* [EXERCISE INSTRUCTIONS] Working from the listing below, set down every line exactly.

* [SOURCE MATERIAL]
◇ ◇ ◇ ◇ ◇

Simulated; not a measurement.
{"formula": "LaMnSbO6", "space_group": "P312", "property": "refractive index and optical absorption", "method": {"name": "r²SCAN+U by independent particles, moved to HSE06's gap, without excitons, local fields, phonons or spin–orbit coupling", "program": "dft", "known_error": "We have no test on magnets, and in our tests on 54 other crystals with direct gaps over 1.2 eV, it missed the refractive index measured below the gap by 3% on average."}, "notes": ["In a magnet one shift for all transitions is crude, and those within an ion's own shell, which colour many such crystals, are missing. If p, d or f levels of Sb form a band edge, spin–orbit coupling mixes them, which can brighten a weak or forbidden transition, though not one that parity forbids. r²SCAN+U misplaces the f levels of La, so the transitions from or to them are unreliable.", "The onsets share the error of HSE06's gap. In our tests on 44 magnetic insulators of 3d metals, HSE06 missed the measured gap, mostly an edge of absorption, by 0.7 eV on average, and was usually too wide.", "The remaining notes are on the crystal's structure and ground state.", "In our tests on oxides, the gap in r²SCAN with a U missed measured ones by 0.5 eV on average, and was about as often too wide as too narrow.", "r²SCAN+U can choose the wrong magnetic order, or give one to a crystal that really has none."], "caution": "Some of these results are doubtful; see the notes after them.", "structure": {"cell": {"a": 5.13, "c": 5.225}, "sites": [["La", "1a", 0, 0, 0], ["Mn", "1d", "1/3", "2/3", 0.5], ["Sb", "1f", "2/3", "1/3", 0.5], ["O", "6l", 0.0107, 0.379, 0.2926]], "relaxed_in": "r²SCAN+U (U = 1.7 eV on Mn)", "starting_structure": "a calculated one, made by putting other elements into a structure from the Materials Project or the Crystallography Open Database and relaxing it with the learned potential PET-OMat"}, "values": {"refractive_index_at_long_wavelengths": 2.05, "electronic_permittivity": 4.2, "refractive_index_at_589_nm": 2.11, "refractive_index_at_589_nm_by_polarisation": {"across c": 2.14, "along c": 2.06}, "birefringence_at_long_wavelengths": 0.068, "birefringence_at_589_nm": 0.08, "abbe_number": 24, "onset_of_direct_absorption_at_1_per_μm_eV": 4.37, "onset_above_band_gap_eV": 0.09, "onset_of_direct_absorption_at_10_per_μm_eV": 4.49, "direct_absorption_at_589_nm_per_μm": 0, "efficiency_of_an_ideal_solar_cell_0.5_μm_thick_by_direct_absorption_percent": 0.0}, "ground_state": {"method": "r²SCAN+U", "program": "dft", "energy_above_hull_meV_per_atom": 0, "magnetic_order": "antiferromagnetic"}, "notes_on_the_results": {"notes": ["Every transition is moved up by 1.28 eV, which makes the least direct gap 4.35 eV, as in HSE06. The band gap in HSE06 is 4.27 eV, and without phonons nothing is absorbed between the two.", "The transition across r²SCAN+U's least direct gap is weak: its Kane energy 2|p|²/m is 0.04 eV, as a mean over polarisations (0.02 across c and 0.09 along c). The first transition at that point whose mean Kane energy is 1 eV or more lies 1.84 eV higher.", "The polarisations' onsets lie close together: their spread, from where one reaches 1 per μm to where all do, is 0.06 eV.", "Up to 11 eV, the mean ε₂, smoothed, has peaks of 3.8 at 5.4 eV, 4.8 at 6.8 eV and 4.4 at 8.9 eV.", "The order of its spins splits polarisations that the given structure makes alike, so the spread of the onsets is unsure, and the birefringence may owe something to that order."]}, "run_times": {"this_property": ["HSE06 single point with band energies (18 atoms, 30 k-points, bands at 6 k-points, spin-polarised): 64 s on 16 vCPUs (AMD EPYC).", "r²SCAN+U single point with independent-particle optics, 2 runs (18 atoms, 256 k-points, spin-polarised): 54 s (1 k-point for the optics, 63 empty bands) and 1.8 h (87 empty bands) on 16 vCPUs (AMD EPYC).", "Together these used 30 vCPU-hours."]}}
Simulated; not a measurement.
{"formula": "ZrTi3Sb2P2", "space_group": "P3m1", "property": "electron–phonon coupling and superconductivity", "method": {"name": "Harmonic phonons and their coupling to the electrons by linear response in PBEsol, with spin–orbit coupling, and then the isotropic Eliashberg equations, with an assumed μ* of 0.13, the conventional value (arXiv:cond-mat/9604124), which we take at the phonons' root mean square energy", "program": "dft", "known_error": "In our tests on 11 heavy superconductors it gave 0.4 to 3.4 times the measured transition temperatures, and typically 0.8 times."}, "notes": ["The mesh of phonons stands for a supercell 13 Å wide. The electrons' smearing of 0.4 eV, with which the phonons were calculated, can hide a weak charge-density wave. For the sums over the Fermi surface, the phonons and their coupling were interpolated onto a much denser mesh.", "With an eighth of the points on the mesh for the Fermi surface, λ comes out within 1%. The full mesh's density of states is within 3% of the converged one. The phonons' own mesh wasn't refined. At q = (0, 0, 0.5) and q = (0.5, 0, 0.5) in the reciprocal axes of the cell that is given, where a distortion would double the primitive cell, the phonons are merely interpolated, so an instability there could be missed.", "A transition temperature of zero means that none was found down to 0.1 K.", "It's in PBEsol since we don't run r²SCAN's linear response with spin–orbit coupling."], "caution": "Some of these results are doubtful; see the notes after them.", "values": {"electron_phonon_coupling_lambda": 0.13, "lambda_by_the_element_that_moves": {"Zr": 0.02, "Ti": 0.06, "Sb": 0.03, "P": 0.02}, "three_lowest_branches_share_of_lambda_percent": 14, "most_strongly_coupled_share_of_the_zone_that_gives_half_of_lambda_percent": 32, "superconducting_temperature_K": 0.0, "superconducting_temperature_at_other_mu_star_K": {"0.10": 0, "0.16": 0}, "superconducting_temperature_anisotropic_K": 0.0, "sommerfeld_coefficient_with_phonon_enhancement_mJ_per_K2_per_mol_of_formula_units": 6.5, "states_of_both_spins_at_fermi_level_per_eV_per_atom": 0.3, "plasma_energy_eV": 2.1, "root_mean_square_fermi_speed_1e6_m_per_s": 0.31, "coupling_weighted_logarithmic_mean_phonon_energy_meV": 23, "coupling_weighted_root_mean_square_phonon_energy_meV": 29, "lambda_times_mean_square_phonon_energy_meV2": 110, "phonon_energy_below_which_half_of_lambda_lies_meV": 26, "highest_phonon_energy_meV": 51}, "structure": {"cell": {"a": 3.693, "c": 12.753}, "sites": [["Zr", "1a", 0, 0, 0], ["Ti", "1a", 0, 0, 0.3041], ["Ti", "1b", "1/3", "2/3", 0.4995], ["Ti", "1b", "1/3", "2/3", 0.7904], ["Sb", "1a", 0, 0, 0.6449], ["Sb", "1b", "1/3", "2/3", 0.1601], ["P", "1c", "2/3", "1/3", 0.4019], ["P", "1c", "2/3", "1/3", 0.8859]], "relaxed_in": "r²SCAN", "starting_structure": "a calculated one from the Open Quantum Materials Database"}, "ground_state": {"method": "r²SCAN", "program": "dft", "energy_above_hull_meV_per_atom": 9, "magnetic_order": "none"}, "notes_on_the_results": {"notes": ["The values aren't for the structure given, but for the one to which it relaxes again in PBEsol without spin–orbit coupling, where its volume is 3.1% smaller."]}, "run_times": {"this_property": ["PBEsol single point, 2 runs (8 atoms): 6 s (72 k-points) and 18 s (784 k-points) on 4 vCPUs (Intel Xeon).", "PBEsol relaxation (8 atoms, 300 k-points, 6 steps): 14 s on 4 vCPUs (Intel Xeon).", "PBEsol+SOC DFPT electron–phonon coupling with its ground state, Boltzmann resistivity and Eliashberg equations (8 atoms, 432 k-points, 16-point q-mesh, 8,192-point fine k- and q-mesh): 46 min on 60 vCPUs (Intel Xeon).", "Together these used 46 vCPU-hours."]}}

◇ ◇ ◇ ◇ ◇

* [RESPONSE BELOW]
Simulated; not a measurement.
{"formula": "LaMnSbO6", "space_group": "P312", "property": "refractive index and optical absorption", "method": {"name": "r²SCAN+U by independent particles, moved to HSE06's gap, without excitons, local fields, phonons or spin–orbit coupling", "program": "dft", "known_error": "We have no test on magnets, and in our tests on 54 other crystals with direct gaps over 1.2 eV, it missed the refractive index measured below the gap by 3% on average."}, "notes": ["In a magnet one shift for all transitions is crude, and those within an ion's own shell, which colour many such crystals, are missing. If p, d or f levels of Sb form a band edge, spin–orbit coupling mixes them, which can brighten a weak or forbidden transition, though not one that parity forbids. r²SCAN+U misplaces the f levels of La, so the transitions from or to them are unreliable.", "The onsets share the error of HSE06's gap. In our tests on 44 magnetic insulators of 3d metals, HSE06 missed the measured gap, mostly an edge of absorption, by 0.7 eV on average, and was usually too wide.", "The remaining notes are on the crystal's structure and ground state.", "In our tests on oxides, the gap in r²SCAN with a U missed measured ones by 0.5 eV on average, and was about as often too wide as too narrow.", "r²SCAN+U can choose the wrong magnetic order, or give one to a crystal that really has none."], "caution": "Some of these results are doubtful; see the notes after them.", "structure": {"cell": {"a": 5.13, "c": 5.225}, "sites": [["La", "1a", 0, 0, 0], ["Mn", "1d", "1/3", "2/3", 0.5], ["Sb", "1f", "2/3", "1/3", 0.5], ["O", "6l", 0.0107, 0.379, 0.2926]], "relaxed_in": "r²SCAN+U (U = 1.7 eV on Mn)", "starting_structure": "a calculated one, made by putting other elements into a structure from the Materials Project or the Crystallography Open Database and relaxing it with the learned potential PET-OMat"}, "values": {"refractive_index_at_long_wavelengths": 2.05, "electronic_permittivity": 4.2, "refractive_index_at_589_nm": 2.11, "refractive_index_at_589_nm_by_polarisation": {"across c": 2.14, "along c": 2.06}, "birefringence_at_long_wavelengths": 0.068, "birefringence_at_589_nm": 0.08, "abbe_number": 24, "onset_of_direct_absorption_at_1_per_μm_eV": 4.37, "onset_above_band_gap_eV": 0.09, "onset_of_direct_absorption_at_10_per_μm_eV": 4.49, "direct_absorption_at_589_nm_per_μm": 0, "efficiency_of_an_ideal_solar_cell_0.5_μm_thick_by_direct_absorption_percent": 0.0}, "ground_state": {"method": "r²SCAN+U", "program": "dft", "energy_above_hull_meV_per_atom": 0, "magnetic_order": "antiferromagnetic"}, "notes_on_the_results": {"notes": ["Every transition is moved up by 1.28 eV, which makes the least direct gap 4.35 eV, as in HSE06. The band gap in HSE06 is 4.27 eV, and without phonons nothing is absorbed between the two.", "The transition across r²SCAN+U's least direct gap is weak: its Kane energy 2|p|²/m is 0.04 eV, as a mean over polarisations (0.02 across c and 0.09 along c). The first transition at that point whose mean Kane energy is 1 eV or more lies 1.84 eV higher.", "The polarisations' onsets lie close together: their spread, from where one reaches 1 per μm to where all do, is 0.06 eV.", "Up to 11 eV, the mean ε₂, smoothed, has peaks of 3.8 at 5.4 eV, 4.8 at 6.8 eV and 4.4 at 8.9 eV.", "The order of its spins splits polarisations that the given structure makes alike, so the spread of the onsets is unsure, and the birefringence may owe something to that order."]}, "run_times": {"this_property": ["HSE06 single point with band energies (18 atoms, 30 k-points, bands at 6 k-points, spin-polarised): 64 s on 16 vCPUs (AMD EPYC).", "r²SCAN+U single point with independent-particle optics, 2 runs (18 atoms, 256 k-points, spin-polarised): 54 s (1 k-point for the optics, 63 empty bands) and 1.8 h (87 empty bands) on 16 vCPUs (AMD EPYC).", "Together these used 30 vCPU-hours."]}}
Simulated; not a measurement.
{"formula": "ZrTi3Sb2P2", "space_group": "P3m1", "property": "electron–phonon coupling and superconductivity", "method": {"name": "Harmonic phonons and their coupling to the electrons by linear response in PBEsol, with spin–orbit coupling, and then the isotropic Eliashberg equations, with an assumed μ* of 0.13, the conventional value (arXiv:cond-mat/9604124), which we take at the phonons' root mean square energy", "program": "dft", "known_error": "In our tests on 11 heavy superconductors it gave 0.4 to 3.4 times the measured transition temperatures, and typically 0.8 times."}, "notes": ["The mesh of phonons stands for a supercell 13 Å wide. The electrons' smearing of 0.4 eV, with which the phonons were calculated, can hide a weak charge-density wave. For the sums over the Fermi surface, the phonons and their coupling were interpolated onto a much denser mesh.", "With an eighth of the points on the mesh for the Fermi surface, λ comes out within 1%. The full mesh's density of states is within 3% of the converged one. The phonons' own mesh wasn't refined. At q = (0, 0, 0.5) and q = (0.5, 0, 0.5) in the reciprocal axes of the cell that is given, where a distortion would double the primitive cell, the phonons are merely interpolated, so an instability there could be missed.", "A transition temperature of zero means that none was found down to 0.1 K.", "It's in PBEsol since we don't run r²SCAN's linear response with spin–orbit coupling."], "caution": "Some of these results are doubtful; see the notes after them.", "values": {"electron_phonon_coupling_lambda": 0.13, "lambda_by_the_element_that_moves": {"Zr": 0.02, "Ti": 0.06, "Sb": 0.03, "P": 0.02}, "three_lowest_branches_share_of_lambda_percent": 14, "most_strongly_coupled_share_of_the_zone_that_gives_half_of_lambda_percent": 32, "superconducting_temperature_K": 0.0, "superconducting_temperature_at_other_mu_star_K": {"0.10": 0, "0.16": 0}, "superconducting_temperature_anisotropic_K": 0.0, "sommerfeld_coefficient_with_phonon_enhancement_mJ_per_K2_per_mol_of_formula_units": 6.5, "states_of_both_spins_at_fermi_level_per_eV_per_atom": 0.3, "plasma_energy_eV": 2.1, "root_mean_square_fermi_speed_1e6_m_per_s": 0.31, "coupling_weighted_logarithmic_mean_phonon_energy_meV": 23, "coupling_weighted_root_mean_square_phonon_energy_meV": 29, "lambda_times_mean_square_phonon_energy_meV2": 110, "phonon_energy_below_which_half_of_lambda_lies_meV": 26, "highest_phonon_energy_meV": 51}, "structure": {"cell": {"a": 3.693, "c": 12.753}, "sites": [["Zr", "1a", 0, 0, 0], ["Ti", "1a", 0, 0, 0.3041], ["Ti", "1b", "1/3", "2/3", 0.4995], ["Ti", "1b", "1/3", "2/3", 0.7904], ["Sb", "1a", 0, 0, 0.6449], ["Sb", "1b", "1/3", "2/3", 0.1601], ["P", "1c", "2/3", "1/3", 0.4019], ["P", "1c", "2/3", "1/3", 0.8859]], "relaxed_in": "r²SCAN", "starting_structure": "a calculated one from the Open Quantum Materials Database"}, "ground_state": {"method": "r²SCAN", "program": "dft", "energy_above_hull_meV_per_atom": 9, "magnetic_order": "none"}, "notes_on_the_results": {"notes": ["The values aren't for the structure given, but for the one to which it relaxes again in PBEsol without spin–orbit coupling, where its volume is 3.1% smaller."]}, "run_times": {"this_property": ["PBEsol single point, 2 runs (8 atoms): 6 s (72 k-points) and 18 s (784 k-points) on 4 vCPUs (Intel Xeon).", "PBEsol relaxation (8 atoms, 300 k-points, 6 steps): 14 s on 4 vCPUs (Intel Xeon).", "PBEsol+SOC DFPT electron–phonon coupling with its ground state, Boltzmann resistivity and Eliashberg equations (8 atoms, 432 k-points, 16-point q-mesh, 8,192-point fine k- and q-mesh): 46 min on 60 vCPUs (Intel Xeon).", "Together these used 46 vCPU-hours."]}}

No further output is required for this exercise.